You can resize multiple image files (jpg/png/gif….) stored in a folder by the imagemagick package. Here is step-by-step guideline:

Install ImageMagick

1. Install imagemagick from Ubuntu Software Center

Or, in the terminal:

sudo apt-get install imagemagick

Copy all of your images to a folder

2. Put all your image files in a single directory.

And don’t forget to take backup of your photos in a separate location.

3. Open a terminal and go to this directory:

cd <directory-location>

4. Now, enter following command to resize all of the images to a specific percentage. For examples, for the following command, all of the images will be reduced to 50% of their dimension maintaining the ratio.

mogrify -resize 50% -format jpg *

Where -format jpg specifies: the resultant format will be JPG.
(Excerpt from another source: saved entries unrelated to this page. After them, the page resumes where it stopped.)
DFT results

formula & symmetry & functional & result \\
\hline
AlZn$_{6}$CuSr$_{2}$ & R$\bar{3}$m, rhombohedral & DFT (r2SCAN) & formation energy -0.20 eV/atom \\
IrRuFeGe & F$\bar{4}$3m, cubic & DFT (r2SCAN) & logarithmic volume derivative of the magnetic moment 0.39; bulk modulus under hydrostatic loading 244 GPa \\
ThCe$_{3}$Cs$_{3}$Te$_{8}$ & R$\bar{3}$m, rhombohedral & r2SCAN+rVV10 shifted to the HSE06 gap & n$_{∞}$ 2.28; electronic contribution to the dielectric constant 5.19; RI at 589 nm 2.46; static electronic birefringence 0.142; Δn(589 nm) 0.238; optical absorption edge at 1 μm⁻¹ (direct transitions only) 2.16 eV \\
Mo$_{4}$GaLi$_{2}$Cs$_{3}$O$_{16}$ & I$\bar{4}$2d, tetragonal & DFT (r2SCAN) & B$_{0}$ 23 GPa \\
GaZn$_{2}$Hf & P4/mmm, tetragonal & DFT (r2SCAN) & real part of the dielectric function at 633 nm 11; optical dielectric constant (imaginary part, 633 nm) 15 \\
MnPaF6 & R-3 & r2SCAN+U & electron DOS mass m$_{de}$ 6.0 m_0; effective density of states at the conduction band edge at 300 K 3.7e+20 cm⁻³; CB1–CB2 separation within the CBM spin channel 0.06 eV; spin splitting between the conduction band edges 0.15 eV; hole density-of-states effective mass 35 m_0; VB effective density of states at 300 K 5.2e+21 cm⁻³ \\
Ir$_{3}$RuFe$_{4}$ & I4/mmm, tetragonal & r2SCAN + spin-orbit coupling & magneto-crystalline anisotropy energy density K$_{MCA}$ 1.62 MJ/m³; magneto-crystalline anisotropy energy E$_{MCA}$ 0.27 meV per magnetic atom \\
KCu$_{3}$O$_{10}$As$_{2}$ & C2/m, monoclinic & DFT (r2SCAN) & electron effective mass in a direction tilted 2 degrees from the a axis 1.3 m_0; electron effective mass m$_{e}$* along the b direction 2.4 m_0; effective mass of electrons at an angle of 2° to the normal of the ab plane 6.6 m_0 \\
Ga$_{4}$Pd$_{2}$NiLa & R$\bar{3}$m, rhombohedral & DFT (r2SCAN) & atomic volume 17.4 Å3/atom \\
Sc$_{2}$Sr$_{2}$BaO$_{6}$ & I4/mmm, tetragonal & DFT (r2SCAN) & B$_{0}$ 108 GPa \\
CuPtSb & Cmce, orthorhombic & DFT (r2SCAN) & density of states at the Fermi level 0.34 per eV per atom \\
cubic FeF$_{3}$ & Pm$\bar{3}$m, cubic & GW (G0W0 from r2SCAN) & computed lowest direct bandgap 5.91 eV; computed E$_{gap}$ with SO coupling 5.88 eV; quasi-particle pole strength at the valence band top 0.73; spectral weight of the quasiparticle peak at the CBM 0.66 \\
TiCr$_{4}$Te$_{8}$ & P$\bar{3}$m1, trigonal & r2SCAN+rVV10 & average Bader charge of Cr 0.97 e; average Bader charge of Ti 1.43 e; average Bader charge of Te -0.66 e \\
Cd2MnS3 & Cm & DFT (r2SCAN) & E$_{hull}$ 13 meV/atom; cohesive energy 3.27 eV/atom; D$_{calc}$ 4.32 g/cm3 \\
MgY$_{4}$Se$_{7}$ & Cm, monoclinic & r2SCAN+rVV10 & electron DOS mass m$_{de}$ 0.78 m_0; effective density of states at the conduction band edge at 300 K 1.7e+19 cm⁻³; ΔE to next CB 0.48 eV; m$_{h}$* 0.62 m_0; hole density-of-states effective mass 0.86 m_0; VB effective density of states at 300 K 2e+19 cm⁻³ \\
HfH$_{2}$Po & R3m, rhombohedral & DFT (r2SCAN) & formation energy -0.41 eV/atom \\
OsAmRa$_{2}$O$_{6}$ & Fm$\bar{3}$m, cubic & DFT (r2SCAN) & local magnetic moment on Am 5.13 μ_B; local magnetic moment on Os -1.29 μ_B; local magnetic moment on O -0.12 μ_B \\
Hg$_{3}$RbF$_{9}$ & P6/mmm, hexagonal & hybrid DFT (HSE06) & computed band gap E$_{g}$ 0.00 eV \\
Zn$_{2}$RuSc$_{3}$ & Cmmm, orthorhombic & DFT (r2SCAN) & reflectivity at 450 nm 48 %; reflectivity at 550 nm 50 %; reflectivity at 633 nm 49 %; reflectivity at 650 nm 49 % \\
β-ZrBaF$_{6}$ & - & DFT (r2SCAN) & C$_{11}$ 158 GPa; C$_{12}$ 43.8 GPa; C$_{13}$ 14.0 GPa; C$_{22}$ 138 GPa; C$_{23}$ 86.5 GPa; C$_{33}$ 79.6 GPa \\
Sc$_{6}$As$_{2}$P$_{3}$S & C2/m, monoclinic & DFT (r2SCAN) & density of states at the Fermi level 0.17 per eV per atom \\
C$_{16}$H$_{13}$NO$_{5}$S$_{2}$Se & P2$_{1}$, monoclinic & r2SCAN+rVV10 & N 2p PDOS per atom integrated over occupied states 3.1; N 2p-band center vs. VBM (occupied states) -7.21 eV; Se 4p PDOS per atom integrated over occupied states 3.5; Se 4p-band center vs. VBM (occupied states) -3.43 eV; S 3p PDOS per atom integrated over occupied states 2.5; S 3p-band center vs. VBM (occupied states) -4.70 eV \\
Pd$_{2}$BaF$_{6}$ & I4/mmm, tetragonal & DFT (r2SCAN) & E(VB) − E(VB−1) in the spin channel of the valence-band maximum 0.31 eV \\
NpBa$_{2}$Se$_{2}$S$_{2}$ & I4/mmm, tetragonal & r2SCAN+rVV10 shifted to the HSE06 gap & n$_{o}$(589 nm) 2.70; n$_{c}$(589 nm) 2.72 \\
SnPb$_{5}$Se$_{6}$ & C2/m, monoclinic & r2SCAN+rVV10 & average Bader charge of Pb 0.94 e; average Bader charge of Sn 0.95 e; average Bader charge of Se -0.94 e \\
ZnCu$_{2}$O$_{4}$ & I4$_{1}$/amd, tetragonal & DFT (r2SCAN) & computed band gap E$_{g}$ 0.66 eV \\
CaFe2O4-type Er$_{2}$BaO$_{4}$ & - & DFT (r2SCAN) & B/G 1.94; longitudinal speed of sound 5.17 km s⁻¹; sound velocity v$_{T}$ (shear mode) 2.86 km s⁻¹; mean sound velocity v$_{m}$ 3.18 km s⁻¹; Debye temperature θ$_{D}$ 383 K; lower limit of lattice thermal conductivity 0.99 W/m·K \\
UBa$_{2}$KO$_{5}$ & Immm, orthorhombic & r2SCAN+U & magnitude of the Ba quadrupole coupling constant 60.4 MHz; maximum barium nuclear quadrupole resonance (NQR) frequency 33.6 MHz \\
Ca5V3O13 & P63/m & DFT (r2SCAN) & E(VB) − E(VB−1) in the spin channel of the valence-band maximum 0.00 eV \\
Cm(OH)2Br & P21/m & DFT (r2SCAN) & number of electrons in occupied 6d states per curium atom 1.2; centroid of the occupied Cm 6d PDOS (VBM set to zero) -3.01 eV; number of electrons in occupied 5f states per curium atom 7.1; centroid of the occupied Cm 5f PDOS (VBM set to zero) -1.00 eV; O 2p PDOS per atom integrated over occupied states 4.9; O 2p-band center vs. VBM (occupied states) -3.27 eV \\
ZrMnSe$_{3}$ & C2/m, monoclinic & DFT (r2SCAN) & electron DOS mass m$_{de}$ 0.70 m_0; effective density of states at the conduction band edge at 300 K 1.5e+19 cm⁻³; CB1–CB2 separation within the CBM spin channel 0.40 eV; m$_{h}$* 0.75 m_0; hole density-of-states effective mass 0.80 m_0; VB effective density of states at 300 K 1.8e+19 cm⁻³ \\
CrPdLaO$_{6}$ & P$\bar{3}$1c, trigonal & DFT (r2SCAN) & E$_{hull}$ 135 meV/atom; cohesive energy 5.12 eV/atom; D$_{calc}$ 5.67 g/cm3 \\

Specify exact width & height

You may also specify width and height by the following command:

mogrify -resize 800x600 -format jpg *

You can easily guess, the resultant images will be of width 800 px and height of 600 px, keeping the original ratio.

Just mention width

Just mention width and the height will be automatically calculated, maintaining aspect ratio:

mogrify -resize 800x -format jpg *

That is, we told imagemagick that we want the images to be 800 pixels width. Height will be calculated automatically.

 

Full documentation here

29 thoughts on “Resize Multiple images in a folder (Batch Image Resize) in Ubuntu

  1. Hi….thanks for this good information.I’m so happy because it’s very useful for my thesis research.I hope you will keep updating your content constantly as you have one dedicated reader here 🙂

  2. This is exactly what I needed to get some files ready to share on my blog and facebook. I shoot in RAW so I also needed to install ufraw and ufraw-batch packages to get this to work. Being able to resize my RAW files and convert them to jpg from the command line is wonderful! Thanks so much 🙂

  3. Hi Thank you so much for sharing such a useful post.

    Would you please help me with one small question, Currently the resized image also is created in the same folder, would you please share the comment to create the resized image in a new folder so that I wont have it mixed up..

    1. As of IM v6.2.0 you can also use a new “-path” option to specify a different directory in which to output the processed images. This make it safer, however it will still overwrite any images of the same name that may already be in that directory.

  4. If I wanted to resize to a width of X but allowing the height to keep to the original ratio what then?

  5. From the documentation:
    “The “mogrify” command is in many ways like “convert” except it is designed to modify images in place. That is it’s primary purpose is to read images (or animations), one file at a time, and modify them, before saving the image back into the exact same filename the image was read from. Because of this…
    Mogrify is dangerous, as it can easily destroy the original image!
    As such, before you do anything final, test “mogrify” with a separate copy of your images. Do not do use it on an original image that has no backup.”

  6. This was great to convert hundreds of pictures taken from a 12 Megapixel camera to 1920×1080 format for quick viewing on our Full HD TV (without having to wait for the TV to resize pictures one by one). Thank you very much!